▶ [Task directions] In one to three sentences, explain why, in the passage on the California student database ruling, Dixon and other critics saw a danger in releasing the databases to the law office of Rony Sagy.

[[ Document passage, beginning ]]

Instead, Judge Kimberly Mueller ruled that the huge database will remain solely with the California Department of Education, which then will have to assist attorneys seeking evidence in the state’s electronic files.

But the judge left in place the potential release to attorneys of other comprehensive information, including six years of statewide STAR test data, plus records of special-education students, who make up about 10 percent of pre-K-12 students statewide. Those databases include mental health and behavior records.

Parents and privacy advocates applauded Mueller’s decision but still worried it will allow the release of sensitive details. The huge database on students and teachers includes names, addresses, disciplinary records, grades, test scores, and even details such as pregnancy, addiction and criminal history. Pam Dixon of the World Privacy Forum said the data are “inappropriate in any hands” other than those of education authorities.

“It’s a really good thing they are just going to query the database,” she said. “This information should never be released.”

The lawsuit alleges that the state fails to ensure districts provide a free and appropriate education for special-needs children. The case is being heard in Sacramento in the U.S. District Court for the Eastern District of California.

Dixon and other critics had said that once released, the databases would be a ripe target for sophisticated thieves. The San Francisco law office of Rony Sagy, who is representing the parent plaintiffs, would not be able to safeguard the data, critics warned, no matter what kind of security measures they would take.

[[ Document passage, end ]]
[[ Supplied data, beginning ]]

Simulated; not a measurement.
{"formula": "W7Mo", "space_group": "R-3m", "property": "shifts of the vibrations at Γ with pressure", "method": {"name": "harmonic modes at Γ, from force constants by perturbation theory in r²SCAN, in cells with 2% less and more volume, with the shape and atoms relaxed", "program": "The DFT code, with our own scripts for the modes and their slopes", "known_error": "In our only test on a metal, Sb, the slope was nearly twice the measured one, while in 14 insulators without moments, half of 62 measured slopes, all under 10 cm⁻¹ per GPa, were met within 0.4."}, "notes": ["A Grüneisen parameter is −d ln ν/d ln V, and a slope is that times the frequency over the bulk modulus, both at zero pressure and 0 K.", "In our tests, two codes' Grüneisen parameters differed by up to 0.15 for lines above 170 cm⁻¹, and mostly by up to 0.4 for those from 90 to 150, and none under 90 was compared. For a line near 90 cm⁻¹ that pressure softens fast, they were −5.9 and −4.4.", "In our tests on 20 non-magnetic metals in r²SCAN, 1.5 times the k-points along each axis changed the highest line's Grüneisen parameter by 3% or less in 18, and by 10 and 14% in the other two.", "The k-points can move a metal's low modes far: in our tests a denser mesh raised one by half in one metal, and made a large imaginary one real in another.", "The values leave out spin–orbit coupling."], "caution": "Some of these results are doubtful; see the notes after them.", "structure": {"cell": {"a": 8.956, "c": 10.97}, "sites": [["W", "6c", 0, 0, 0.1251], ["W", "18h", 0.1666, 0.8334, 0.4583], ["W", "18h", 0.1666, 0.8334, 0.7083], ["Mo", "6c", 0, 0, 0.3751]], "relaxed_in": "r²SCAN", "starting_structure": "a calculated one from the Alexandria database"}, "values": {"highest_mode_slope_cm-1_per_GPa": 1.6, "highest_mode_gruneisen_parameter": 2.0, "least_gruneisen_parameter_of_modes_from_50_cm-1": 0.9, "modes": [{"frequency_cm-1": 135, "symmetry": "A2u", "allowed_in": "infrared", "gruneisen_parameter": 2.1, "slope_cm-1_per_GPa": 0.9, "kinetic_energy_and_motion": "W 100%"}, {"frequency_cm-1": 135, "symmetry": "A1g", "allowed_in": "Raman", "gruneisen_parameter": 2.0, "slope_cm-1_per_GPa": 0.9, "kinetic_energy_and_motion": "W 100%"}, {"frequency_cm-1": 136, "symmetry": "Eu", "allowed_in": "infrared", "gruneisen_parameter": 1.7, "slope_cm-1_per_GPa": 0.7, "kinetic_energy_and_motion": "W 100%"}, {"frequency_cm-1": 136, "symmetry": "Eg", "allowed_in": "Raman", "gruneisen_parameter": 1.7, "slope_cm-1_per_GPa": 0.7, "kinetic_energy_and_motion": "W 100%"}, {"frequency_cm-1": 137, "symmetry": "A2g", "allowed_in": "neither Raman nor infrared", "gruneisen_parameter": 1.7, "slope_cm-1_per_GPa": 0.8, "kinetic_energy_and_motion": "W 100%"}, {"frequency_cm-1": 137, "symmetry": "A1u", "allowed_in": "neither Raman nor infrared", "gruneisen_parameter": 1.7, "slope_cm-1_per_GPa": 0.8, "kinetic_energy_and_motion": "W 100%"}, {"frequency_cm-1": 138, "symmetry": "Eg", "allowed_in": "Raman", "gruneisen_parameter": 1.9, "slope_cm-1_per_GPa": 0.8, "kinetic_energy_and_motion": "W 100%"}, {"frequency_cm-1": 138, "symmetry": "Eu", "allowed_in": "infrared", "gruneisen_parameter": 2.0, "slope_cm-1_per_GPa": 0.9, "kinetic_energy_and_motion": "W 100%"}, {"frequency_cm-1": 141, "symmetry": "A2u", "allowed_in": "infrared", "gruneisen_parameter": 1.6, "slope_cm-1_per_GPa": 0.7, "kinetic_energy_and_motion": "W 94%"}, {"frequency_cm-1": 143, "symmetry": "Eg", "allowed_in": "Raman", "gruneisen_parameter": 1.8, "slope_cm-1_per_GPa": 0.8, "kinetic_energy_and_motion": "W 95%"}, {"frequency_cm-1": 145, "symmetry": "A1g", "allowed_in": "Raman", "gruneisen_parameter": 1.9, "slope_cm-1_per_GPa": 0.9, "kinetic_energy_and_motion": "W 86%"}, {"frequency_cm-1": 146, "symmetry": "Eu", "allowed_in": "infrared", "gruneisen_parameter": 1.7, "slope_cm-1_per_GPa": 0.8, "kinetic_energy_and_motion": "W 92%"}, {"frequency_cm-1": 152, "symmetry": "A2g", "allowed_in": "neither Raman nor infrared", "gruneisen_parameter": 0.9, "slope_cm-1_per_GPa": 0.4, "kinetic_energy_and_motion": "W 100%"}, {"frequency_cm-1": 157, "symmetry": "Eu", "allowed_in": "infrared", "gruneisen_parameter": 1.2, "slope_cm-1_per_GPa": 0.6, "kinetic_energy_and_motion": "W 91%"}, {"frequency_cm-1": 161, "symmetry": "Eg", "allowed_in": "Raman", "gruneisen_parameter": 1.2, "slope_cm-1_per_GPa": 0.6, "kinetic_energy_and_motion": "W 91%"}, {"frequency_cm-1": 166, "symmetry": "A2u", "allowed_in": "infrared", "gruneisen_parameter": 1.2, "slope_cm-1_per_GPa": 0.7, "kinetic_energy_and_motion": "W 85%"}, {"frequency_cm-1": 185, "symmetry": "A1g", "allowed_in": "Raman", "gruneisen_parameter": 1.77, "slope_cm-1_per_GPa": 1.0, "kinetic_energy_and_motion": "W 100%"}, {"frequency_cm-1": 186, "symmetry": "Eg", "allowed_in": "Raman", "gruneisen_parameter": 1.85, "slope_cm-1_per_GPa": 1.1, "kinetic_energy_and_motion": "W 100%"}, {"frequency_cm-1": 188, "symmetry": "Eu", "allowed_in": "infrared", "gruneisen_parameter": 1.63, "slope_cm-1_per_GPa": 1.0, "kinetic_energy_and_motion": "W 94%"}, {"frequency_cm-1": 191, "symmetry": "A2u", "allowed_in": "infrared", "gruneisen_parameter": 1.5, "slope_cm-1_per_GPa": 0.9, "kinetic_energy_and_motion": "W 90%"}, {"frequency_cm-1": 192, "symmetry": "A1g", "allowed_in": "Raman", "gruneisen_parameter": 1.9, "slope_cm-1_per_GPa": 1.2, "kinetic_energy_and_motion": "W 94%"}, {"frequency_cm-1": 195, "symmetry": "Eg", "allowed_in": "Raman", "gruneisen_parameter": 1.69, "slope_cm-1_per_GPa": 1.0, "kinetic_energy_and_motion": "W 91%"}, {"frequency_cm-1": 209, "symmetry": "A1g", "allowed_in": "Raman", "gruneisen_parameter": 1.56, "slope_cm-1_per_GPa": 1.0, "kinetic_energy_and_motion": "W 95%"}, {"frequency_cm-1": 210, "symmetry": "Eu", "allowed_in": "infrared", "gruneisen_parameter": 1.52, "slope_cm-1_per_GPa": 1.0, "kinetic_energy_and_motion": "W 95%"}, {"frequency_cm-1": 216, "symmetry": "Eg", "allowed_in": "Raman", "gruneisen_parameter": 1.82, "slope_cm-1_per_GPa": 1.2, "kinetic_energy_and_motion": "W 90%"}, {"frequency_cm-1": 223, "symmetry": "A1u", "allowed_in": "neither Raman nor infrared", "gruneisen_parameter": 2.25, "slope_cm-1_per_GPa": 1.6, "kinetic_energy_and_motion": "W 100%"}, {"frequency_cm-1": 226, "symmetry": "A2u", "allowed_in": "infrared", "gruneisen_parameter": 1.32, "slope_cm-1_per_GPa": 0.9, "kinetic_energy_and_motion": "Mo 62%, W 38%"}, {"frequency_cm-1": 243, "symmetry": "Eg", "allowed_in": "Raman", "gruneisen_parameter": 1.84, "slope_cm-1_per_GPa": 1.4, "kinetic_energy_and_motion": "Mo 67%, W 33%"}, {"frequency_cm-1": 251, "symmetry": "Eu", "allowed_in": "infrared", "gruneisen_parameter": 1.98, "slope_cm-1_per_GPa": 1.6, "kinetic_energy_and_motion": "Mo 65%, W 35%"}, {"frequency_cm-1": 257, "symmetry": "A1g", "allowed_in": "Raman", "gruneisen_parameter": 2.0, "slope_cm-1_per_GPa": 1.6, "kinetic_energy_and_motion": "Mo 75%, W 25%"}], "bulk_modulus_GPa": 316, "percent_change_of_axes_for_1_percent_of_volume": {"a": 0.34, "c": 0.33}}, "ground_state": {"method": "r²SCAN", "program": "dft", "energy_above_hull_meV_per_atom": 0, "magnetic_order": "none"}, "notes_on_the_results": {"notes": ["If it's really a metal, free electrons largely hide the infrared lines.", "A separate calculation of its harmonic spectrum, by frozen waves, found no imaginary mode at its own wavevectors."]}, "run_times": {"this_property": ["r²SCAN relaxation in a fixed cell, 5 runs (16 atoms, 500 k-points): from 10 s (1 step) to 62 s (3 steps) on 16 vCPUs, summing to 1.9 min.", "r²SCAN DFPT Γ-point phonons with their ground state, 3 runs (16 atoms, 500 k-points): 29 to 63 min each on 16 vCPUs, summing to 2.5 h.", "Together these used 40 vCPU-hours."]}}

[[ Supplied data, end ]]

▶ [Exercise result] The critics said that once released, the databases would be a ripe target for sophisticated thieves. They also warned that the law office would not be able to safeguard the data, no matter what kind of security measures were taken.